§ TRY IT
Report all lines in the records that hold the string "rate".

§ MATERIAL PROVIDED

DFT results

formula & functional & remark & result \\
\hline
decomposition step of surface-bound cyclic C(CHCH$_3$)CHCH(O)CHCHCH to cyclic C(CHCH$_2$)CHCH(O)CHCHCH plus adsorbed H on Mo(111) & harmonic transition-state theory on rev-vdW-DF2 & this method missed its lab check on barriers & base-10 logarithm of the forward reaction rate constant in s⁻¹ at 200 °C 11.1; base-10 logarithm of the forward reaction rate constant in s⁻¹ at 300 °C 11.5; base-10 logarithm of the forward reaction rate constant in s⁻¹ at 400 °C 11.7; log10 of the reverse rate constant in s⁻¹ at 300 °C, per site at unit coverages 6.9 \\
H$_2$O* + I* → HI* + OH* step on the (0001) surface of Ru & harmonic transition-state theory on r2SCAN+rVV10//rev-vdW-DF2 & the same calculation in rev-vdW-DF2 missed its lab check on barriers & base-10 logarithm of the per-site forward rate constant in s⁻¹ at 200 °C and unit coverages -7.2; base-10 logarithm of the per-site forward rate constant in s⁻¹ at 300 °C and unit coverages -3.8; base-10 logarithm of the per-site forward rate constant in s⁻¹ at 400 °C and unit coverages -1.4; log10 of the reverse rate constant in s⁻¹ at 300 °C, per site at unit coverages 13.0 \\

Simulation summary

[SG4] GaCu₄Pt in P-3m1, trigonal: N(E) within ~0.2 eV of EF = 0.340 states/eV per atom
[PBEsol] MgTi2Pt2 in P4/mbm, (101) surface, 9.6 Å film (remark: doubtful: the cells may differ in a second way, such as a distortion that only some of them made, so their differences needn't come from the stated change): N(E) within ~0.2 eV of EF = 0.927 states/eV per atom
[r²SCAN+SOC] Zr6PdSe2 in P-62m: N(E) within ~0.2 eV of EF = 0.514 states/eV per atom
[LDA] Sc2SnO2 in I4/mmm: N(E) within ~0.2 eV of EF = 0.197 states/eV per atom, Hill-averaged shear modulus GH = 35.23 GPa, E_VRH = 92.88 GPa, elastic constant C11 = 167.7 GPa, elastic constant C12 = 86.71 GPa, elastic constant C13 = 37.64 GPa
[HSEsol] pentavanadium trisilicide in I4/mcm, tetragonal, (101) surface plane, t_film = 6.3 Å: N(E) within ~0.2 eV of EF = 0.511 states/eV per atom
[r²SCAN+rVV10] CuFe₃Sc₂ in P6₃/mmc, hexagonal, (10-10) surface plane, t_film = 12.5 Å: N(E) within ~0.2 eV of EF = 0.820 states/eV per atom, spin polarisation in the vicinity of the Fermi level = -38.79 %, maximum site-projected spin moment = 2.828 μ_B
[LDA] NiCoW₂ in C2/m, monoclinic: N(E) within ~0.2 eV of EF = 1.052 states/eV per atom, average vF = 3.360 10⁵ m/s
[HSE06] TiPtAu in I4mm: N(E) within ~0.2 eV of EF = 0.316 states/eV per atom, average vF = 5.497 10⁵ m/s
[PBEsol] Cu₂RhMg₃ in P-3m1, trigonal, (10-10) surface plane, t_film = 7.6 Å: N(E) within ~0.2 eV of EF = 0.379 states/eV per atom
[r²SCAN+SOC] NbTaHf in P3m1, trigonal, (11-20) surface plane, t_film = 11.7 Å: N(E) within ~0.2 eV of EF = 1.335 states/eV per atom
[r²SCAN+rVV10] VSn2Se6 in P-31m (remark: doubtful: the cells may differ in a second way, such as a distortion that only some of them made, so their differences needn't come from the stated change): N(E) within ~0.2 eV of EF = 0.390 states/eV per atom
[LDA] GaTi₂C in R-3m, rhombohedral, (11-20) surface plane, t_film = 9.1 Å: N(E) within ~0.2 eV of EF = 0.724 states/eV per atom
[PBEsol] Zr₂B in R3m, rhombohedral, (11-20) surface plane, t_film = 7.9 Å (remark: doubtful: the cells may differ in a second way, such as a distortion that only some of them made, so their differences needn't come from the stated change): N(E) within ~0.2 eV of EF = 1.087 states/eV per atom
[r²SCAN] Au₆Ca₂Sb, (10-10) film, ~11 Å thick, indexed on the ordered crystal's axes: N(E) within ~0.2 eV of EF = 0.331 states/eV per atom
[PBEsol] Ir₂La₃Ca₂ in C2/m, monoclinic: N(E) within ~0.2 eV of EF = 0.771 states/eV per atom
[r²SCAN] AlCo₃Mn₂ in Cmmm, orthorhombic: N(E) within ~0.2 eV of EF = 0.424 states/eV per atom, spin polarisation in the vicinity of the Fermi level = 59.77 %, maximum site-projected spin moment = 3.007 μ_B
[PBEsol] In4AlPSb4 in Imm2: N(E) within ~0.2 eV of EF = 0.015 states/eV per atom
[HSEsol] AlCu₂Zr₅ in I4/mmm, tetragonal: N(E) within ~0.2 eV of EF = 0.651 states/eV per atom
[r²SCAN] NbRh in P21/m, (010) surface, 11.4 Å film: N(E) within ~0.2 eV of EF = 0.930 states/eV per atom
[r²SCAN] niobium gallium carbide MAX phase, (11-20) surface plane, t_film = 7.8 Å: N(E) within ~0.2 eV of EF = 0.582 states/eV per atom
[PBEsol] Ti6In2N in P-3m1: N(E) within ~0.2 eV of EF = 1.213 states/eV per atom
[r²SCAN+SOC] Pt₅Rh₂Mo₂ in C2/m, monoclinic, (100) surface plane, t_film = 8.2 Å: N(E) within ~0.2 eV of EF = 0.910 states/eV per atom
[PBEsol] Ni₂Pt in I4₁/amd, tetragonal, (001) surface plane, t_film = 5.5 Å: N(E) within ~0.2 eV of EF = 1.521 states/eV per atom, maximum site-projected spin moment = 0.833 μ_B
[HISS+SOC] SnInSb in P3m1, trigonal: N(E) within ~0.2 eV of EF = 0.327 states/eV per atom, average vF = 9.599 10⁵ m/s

--

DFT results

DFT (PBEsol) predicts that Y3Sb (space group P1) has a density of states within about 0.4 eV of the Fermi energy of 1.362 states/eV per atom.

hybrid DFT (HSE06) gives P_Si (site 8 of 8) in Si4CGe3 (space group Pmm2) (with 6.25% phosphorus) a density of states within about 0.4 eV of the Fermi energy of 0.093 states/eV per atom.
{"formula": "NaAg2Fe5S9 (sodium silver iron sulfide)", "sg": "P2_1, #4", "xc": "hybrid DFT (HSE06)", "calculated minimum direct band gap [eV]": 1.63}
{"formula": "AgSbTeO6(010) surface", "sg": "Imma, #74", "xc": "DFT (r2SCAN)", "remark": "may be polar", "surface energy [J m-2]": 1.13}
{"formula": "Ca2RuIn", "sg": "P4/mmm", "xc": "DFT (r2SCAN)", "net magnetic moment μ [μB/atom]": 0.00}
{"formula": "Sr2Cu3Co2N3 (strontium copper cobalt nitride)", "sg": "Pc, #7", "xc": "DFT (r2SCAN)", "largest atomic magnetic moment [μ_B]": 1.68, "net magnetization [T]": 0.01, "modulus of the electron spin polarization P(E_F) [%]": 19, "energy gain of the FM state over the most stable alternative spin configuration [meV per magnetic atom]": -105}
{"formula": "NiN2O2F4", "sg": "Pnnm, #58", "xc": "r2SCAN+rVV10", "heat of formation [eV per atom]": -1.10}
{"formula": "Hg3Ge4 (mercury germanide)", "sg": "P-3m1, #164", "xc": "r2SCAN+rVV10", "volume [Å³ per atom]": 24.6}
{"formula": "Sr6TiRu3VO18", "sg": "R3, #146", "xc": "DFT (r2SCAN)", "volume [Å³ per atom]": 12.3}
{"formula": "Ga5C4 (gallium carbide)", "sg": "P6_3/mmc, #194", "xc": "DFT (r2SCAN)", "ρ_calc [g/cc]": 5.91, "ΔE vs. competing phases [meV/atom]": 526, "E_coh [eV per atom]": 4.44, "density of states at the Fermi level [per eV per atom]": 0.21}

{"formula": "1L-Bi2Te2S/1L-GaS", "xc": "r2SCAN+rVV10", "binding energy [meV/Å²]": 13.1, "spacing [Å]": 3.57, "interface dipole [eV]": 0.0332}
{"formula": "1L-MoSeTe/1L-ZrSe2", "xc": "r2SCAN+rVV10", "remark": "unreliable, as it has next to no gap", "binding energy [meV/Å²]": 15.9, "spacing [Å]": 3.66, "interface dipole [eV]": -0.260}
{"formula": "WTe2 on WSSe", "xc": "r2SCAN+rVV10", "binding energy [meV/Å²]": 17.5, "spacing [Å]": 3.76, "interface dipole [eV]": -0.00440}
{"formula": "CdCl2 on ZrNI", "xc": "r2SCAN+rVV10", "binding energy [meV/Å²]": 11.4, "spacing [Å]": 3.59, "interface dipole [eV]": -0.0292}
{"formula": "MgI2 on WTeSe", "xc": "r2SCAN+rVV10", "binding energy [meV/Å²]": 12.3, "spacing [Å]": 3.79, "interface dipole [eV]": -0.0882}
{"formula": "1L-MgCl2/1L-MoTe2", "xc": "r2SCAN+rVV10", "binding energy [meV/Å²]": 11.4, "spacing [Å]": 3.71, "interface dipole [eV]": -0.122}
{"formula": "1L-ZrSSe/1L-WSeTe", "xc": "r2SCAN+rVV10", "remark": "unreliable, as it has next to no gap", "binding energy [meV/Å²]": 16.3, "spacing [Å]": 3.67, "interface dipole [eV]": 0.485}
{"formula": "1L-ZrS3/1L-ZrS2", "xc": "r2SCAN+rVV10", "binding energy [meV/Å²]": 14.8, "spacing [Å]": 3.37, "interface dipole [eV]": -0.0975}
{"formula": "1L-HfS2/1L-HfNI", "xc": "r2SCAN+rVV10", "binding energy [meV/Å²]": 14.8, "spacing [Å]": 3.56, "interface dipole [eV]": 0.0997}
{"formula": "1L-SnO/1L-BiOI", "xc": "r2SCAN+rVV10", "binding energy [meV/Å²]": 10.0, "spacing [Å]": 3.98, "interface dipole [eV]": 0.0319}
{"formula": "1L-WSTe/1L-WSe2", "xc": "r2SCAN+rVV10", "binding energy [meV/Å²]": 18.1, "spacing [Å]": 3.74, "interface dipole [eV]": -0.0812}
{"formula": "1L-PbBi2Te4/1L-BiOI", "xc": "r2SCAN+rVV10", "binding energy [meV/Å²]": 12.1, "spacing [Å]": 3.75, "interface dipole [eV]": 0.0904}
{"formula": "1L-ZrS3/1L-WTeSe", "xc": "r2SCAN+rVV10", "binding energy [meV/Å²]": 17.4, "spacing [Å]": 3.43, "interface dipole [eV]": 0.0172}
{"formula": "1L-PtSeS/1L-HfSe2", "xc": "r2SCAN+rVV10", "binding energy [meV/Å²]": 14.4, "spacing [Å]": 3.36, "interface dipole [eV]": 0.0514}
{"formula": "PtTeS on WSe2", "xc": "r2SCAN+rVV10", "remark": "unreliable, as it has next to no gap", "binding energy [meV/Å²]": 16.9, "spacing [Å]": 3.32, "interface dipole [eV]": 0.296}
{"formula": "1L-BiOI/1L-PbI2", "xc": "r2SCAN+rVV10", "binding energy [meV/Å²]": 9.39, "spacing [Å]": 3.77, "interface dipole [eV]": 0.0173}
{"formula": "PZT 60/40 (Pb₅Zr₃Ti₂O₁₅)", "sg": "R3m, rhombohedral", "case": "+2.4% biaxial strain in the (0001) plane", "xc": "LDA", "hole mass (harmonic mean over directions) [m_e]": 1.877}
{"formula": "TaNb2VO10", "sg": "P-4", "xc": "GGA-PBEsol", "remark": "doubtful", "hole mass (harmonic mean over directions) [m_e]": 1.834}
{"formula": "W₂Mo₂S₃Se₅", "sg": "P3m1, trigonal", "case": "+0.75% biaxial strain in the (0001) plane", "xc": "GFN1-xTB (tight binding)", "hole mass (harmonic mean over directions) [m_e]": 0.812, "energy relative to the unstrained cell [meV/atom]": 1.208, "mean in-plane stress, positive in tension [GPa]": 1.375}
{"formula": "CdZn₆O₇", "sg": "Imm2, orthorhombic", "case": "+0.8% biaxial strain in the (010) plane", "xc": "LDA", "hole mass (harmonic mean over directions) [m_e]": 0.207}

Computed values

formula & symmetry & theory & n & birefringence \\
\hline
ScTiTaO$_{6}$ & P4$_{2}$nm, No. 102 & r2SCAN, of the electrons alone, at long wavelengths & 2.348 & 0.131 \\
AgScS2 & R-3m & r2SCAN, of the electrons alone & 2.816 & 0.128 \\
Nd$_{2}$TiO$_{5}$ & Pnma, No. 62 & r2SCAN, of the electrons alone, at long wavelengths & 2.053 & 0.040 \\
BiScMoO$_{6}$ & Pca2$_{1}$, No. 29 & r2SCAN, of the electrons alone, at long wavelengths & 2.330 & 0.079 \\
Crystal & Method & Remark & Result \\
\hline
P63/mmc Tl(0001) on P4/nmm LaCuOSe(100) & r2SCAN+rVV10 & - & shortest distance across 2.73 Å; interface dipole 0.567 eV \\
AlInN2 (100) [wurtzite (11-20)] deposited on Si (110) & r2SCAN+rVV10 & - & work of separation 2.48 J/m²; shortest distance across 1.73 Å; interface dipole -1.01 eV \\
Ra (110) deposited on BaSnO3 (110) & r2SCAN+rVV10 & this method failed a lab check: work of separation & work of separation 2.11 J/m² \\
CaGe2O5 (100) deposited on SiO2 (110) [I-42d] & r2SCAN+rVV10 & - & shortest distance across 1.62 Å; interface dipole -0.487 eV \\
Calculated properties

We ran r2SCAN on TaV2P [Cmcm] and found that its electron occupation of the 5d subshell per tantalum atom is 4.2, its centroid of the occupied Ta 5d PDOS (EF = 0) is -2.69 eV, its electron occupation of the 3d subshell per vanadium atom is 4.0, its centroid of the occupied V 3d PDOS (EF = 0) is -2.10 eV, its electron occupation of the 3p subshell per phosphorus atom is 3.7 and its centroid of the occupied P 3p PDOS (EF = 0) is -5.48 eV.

...

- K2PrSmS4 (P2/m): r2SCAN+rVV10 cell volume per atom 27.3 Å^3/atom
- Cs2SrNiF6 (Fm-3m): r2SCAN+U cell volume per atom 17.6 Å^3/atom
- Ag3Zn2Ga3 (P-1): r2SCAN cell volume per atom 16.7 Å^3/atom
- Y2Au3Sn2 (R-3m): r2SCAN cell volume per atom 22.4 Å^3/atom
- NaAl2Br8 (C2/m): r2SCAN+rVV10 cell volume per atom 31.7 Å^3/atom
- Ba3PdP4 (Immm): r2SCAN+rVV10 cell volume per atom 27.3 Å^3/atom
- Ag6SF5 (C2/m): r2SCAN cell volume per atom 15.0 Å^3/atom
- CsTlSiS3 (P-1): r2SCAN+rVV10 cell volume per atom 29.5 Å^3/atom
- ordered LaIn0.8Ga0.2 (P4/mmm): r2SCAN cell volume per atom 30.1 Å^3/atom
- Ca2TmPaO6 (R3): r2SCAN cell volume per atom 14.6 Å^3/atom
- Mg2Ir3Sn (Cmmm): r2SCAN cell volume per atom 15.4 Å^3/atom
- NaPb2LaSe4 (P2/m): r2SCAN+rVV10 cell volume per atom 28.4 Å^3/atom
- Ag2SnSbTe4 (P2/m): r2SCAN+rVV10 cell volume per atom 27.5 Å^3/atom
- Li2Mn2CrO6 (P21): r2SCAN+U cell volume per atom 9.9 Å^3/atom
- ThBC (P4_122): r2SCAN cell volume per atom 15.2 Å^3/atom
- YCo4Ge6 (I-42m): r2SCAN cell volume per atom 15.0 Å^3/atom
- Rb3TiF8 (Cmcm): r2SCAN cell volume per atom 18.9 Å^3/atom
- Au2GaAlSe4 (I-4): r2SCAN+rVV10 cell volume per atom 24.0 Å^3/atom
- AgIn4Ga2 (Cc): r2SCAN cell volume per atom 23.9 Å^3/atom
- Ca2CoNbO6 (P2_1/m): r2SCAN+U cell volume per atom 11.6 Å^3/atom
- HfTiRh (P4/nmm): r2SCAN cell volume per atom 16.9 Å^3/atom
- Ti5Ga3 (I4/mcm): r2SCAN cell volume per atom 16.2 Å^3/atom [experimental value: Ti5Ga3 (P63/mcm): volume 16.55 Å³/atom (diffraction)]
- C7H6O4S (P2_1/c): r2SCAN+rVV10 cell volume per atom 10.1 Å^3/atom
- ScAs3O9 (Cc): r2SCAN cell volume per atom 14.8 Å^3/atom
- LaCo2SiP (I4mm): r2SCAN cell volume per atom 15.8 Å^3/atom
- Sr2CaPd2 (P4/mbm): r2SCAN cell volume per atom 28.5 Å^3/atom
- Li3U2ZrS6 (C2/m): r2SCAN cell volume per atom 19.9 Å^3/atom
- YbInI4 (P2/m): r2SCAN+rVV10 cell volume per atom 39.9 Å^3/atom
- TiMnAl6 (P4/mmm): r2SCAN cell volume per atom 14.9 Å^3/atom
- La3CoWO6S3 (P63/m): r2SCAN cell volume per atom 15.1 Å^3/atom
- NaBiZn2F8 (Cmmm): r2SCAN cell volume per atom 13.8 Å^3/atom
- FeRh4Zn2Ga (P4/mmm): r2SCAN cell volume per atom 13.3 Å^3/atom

§ WRITTEN ANSWER
decomposition step of surface-bound cyclic C(CHCH$_3$)CHCH(O)CHCHCH to cyclic C(CHCH$_2$)CHCH(O)CHCHCH plus adsorbed H on Mo(111) & harmonic transition-state theory on rev-vdW-DF2 & this method missed its lab check on barriers & base-10 logarithm of the forward reaction rate constant in s⁻¹ at 200 °C 11.1; base-10 logarithm of the forward reaction rate constant in s⁻¹ at 300 °C 11.5; base-10 logarithm of the forward reaction rate constant in s⁻¹ at 400 °C 11.7; log10 of the reverse rate constant in s⁻¹ at 300 °C, per site at unit coverages 6.9 \\
H$_2$O* + I* → HI* + OH* step on the (0001) surface of Ru & harmonic transition-state theory on r2SCAN+rVV10//rev-vdW-DF2 & the same calculation in rev-vdW-DF2 missed its lab check on barriers & base-10 logarithm of the per-site forward rate constant in s⁻¹ at 200 °C and unit coverages -7.2; base-10 logarithm of the per-site forward rate constant in s⁻¹ at 300 °C and unit coverages -3.8; base-10 logarithm of the per-site forward rate constant in s⁻¹ at 400 °C and unit coverages -1.4; log10 of the reverse rate constant in s⁻¹ at 300 °C, per site at unit coverages 13.0 \\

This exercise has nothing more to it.